My apologies for not posting this in the “discussion” forum, but this group seems to spend the most time in the grass.
Declaring Jihad on fish, yours truely, Captain Ron
Wow... "how much space"?
Pretty much a “General Fishing” question, I think.
Point one: If you get to the fishing spot either 10 minutes early or 90 minutes early… are you disturbing the fishing ground? I remember rolling up on a high tide spot and seeing a guy (two guys) throwing a cast net on live bait in “The Grass”. Knew the spot and knew that they would do nothing to disturb our day of fishing. They didn’t and we caught fish.

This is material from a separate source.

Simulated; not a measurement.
{"formula": "MgFe2O4", "space_group": "Imma", "property": "the elastic constants, and the bulk, shear and Young's moduli", "method": {"name": "small strains, starting from the crystal as relaxed in r²SCAN", "program": "VASP 6.6.1", "run_in": "r²SCAN", "as_run": ["VASP strained the relaxed crystal, in r²SCAN."], "by_quantity": ["elastic constant C₁₁, elastic constant C₁₂, elastic constant C₁₃, elastic constant C₃₃, elastic constant C₄₄, elastic constant C₆₆: r²SCAN; in the model cell's axes, which needn't be the real crystal's"], "in_general": "The cell is strained slightly along each independent direction, its atoms are relaxed, and the elastic constants are read from the stresses, in the ground state's own method and magnetic order. The moduli are Hill's means for a dense polycrystal at 0 K. They say how a perfect crystal gives at first, and nothing of when it yields or breaks. Our DFT code, VASP or ABINIT gives the forces and stresses, and our own scripts fit the constants to them. Outside our DFT code they also relax the atoms, and they correct VASP's stress for its cutoff.", "caveats": ["The real crystal is a cubic spinel that is mostly inverse, with Mg and Fe mixed on the octahedral sites. This is an ordered model of the wholly inverse one, in Imma, whose a and b axes lie at 45° to the cube's."]}, "notes": ["VASP strained the relaxed crystal, in r²SCAN."], "values": {"bulk_modulus_in_GPa": 184, "shear_modulus_in_GPa": 83, "Young's_modulus_in_GPa": 217}, "structure": {"cell": {"a": 5.885, "b": 5.918, "c": 8.323}, "sites": [["Mg", "4a", 0, 0, 0], ["Fe", "4c", 0.25, 0.25, 0.25], ["Fe", "4e", 0, 0.25, 0.6203], ["O", "8h", 0, 0.0123, 0.249], ["O", "8i", 0.2413, 0.25, 0.0126]], "relaxed_in": "r²SCAN", "starting_structure": "a guess, made by putting its elements into the structure of NiFe2O4 from the Materials Project"}, "notes_on_the_results": {"notes": ["Elastic constants in GPa (atoms relaxed under strains of about 1%, x along a and y in the plane of a and b): C₁₁ = 304, C₁₂ = 107, C₁₃ = 135, C₂₂ = 302, C₂₃ = 147, C₃₃ = 272, C₄₄ = 99.3, C₅₅ = 99.9, C₆₆ = 63.7.", "A polycrystal, by Hill's mean: bulk modulus 184 GPa, shear modulus 83.3 GPa, Young's modulus 217 GPa, Poisson's ratio 0.30."]}, "run_times": {"this_calculation": ["The learned potential PET-OMat, finite-difference Hessian to precondition DFT's relaxation, 7 runs (14 atoms): 9 to 12 s each on 4 vCPUs (AMD EPYC), summing to 71 s.", "VASP, r²SCAN relaxation in a fixed cell for the elastic constants, 6 runs (14 atoms, 7×7×7 k-mesh, spin-polarised): from 14 min (3 steps) to 29 min (4 steps) on 32 vCPUs (AMD EPYC), summing to 2.1 h.", "VASP, r²SCAN relaxation in a fixed cell for the elastic constants (14 atoms, 7×7×7 k-mesh, spin-polarised, 2 steps): 16 min on 16 vCPUs (Intel Xeon).", "Together these used 70 vCPU-hours."]}}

Point two: I agree with “SC2079BS”: “I go solo a lot and really don’t mind someone else around…” When I see someone working/scouting the same fishing ground as me, I point my 9 feet of rod towards a fish I think HE has a better shot at than me in order to put my fellow fisherman on a good fishing opportunity. But, if he is ‘crapping up’ the area with bad fishing… I block him off the fishing ground if I got there first.
Just MY method.
if you can talk in a normal tone and they can hear you clearly you are WAY too close… If someone is there before you give them a wide berth and act like you’d like someone to treat you. All you can really do. I used to do a lot kayaking and while I was standing in the grass to dolts rolled up 20 ft away, where I was looking for fish and posted up like nothing was wrong… do what YOU would like other to do and hope for the best…
“Paddle faster boys… I hear banjo music!”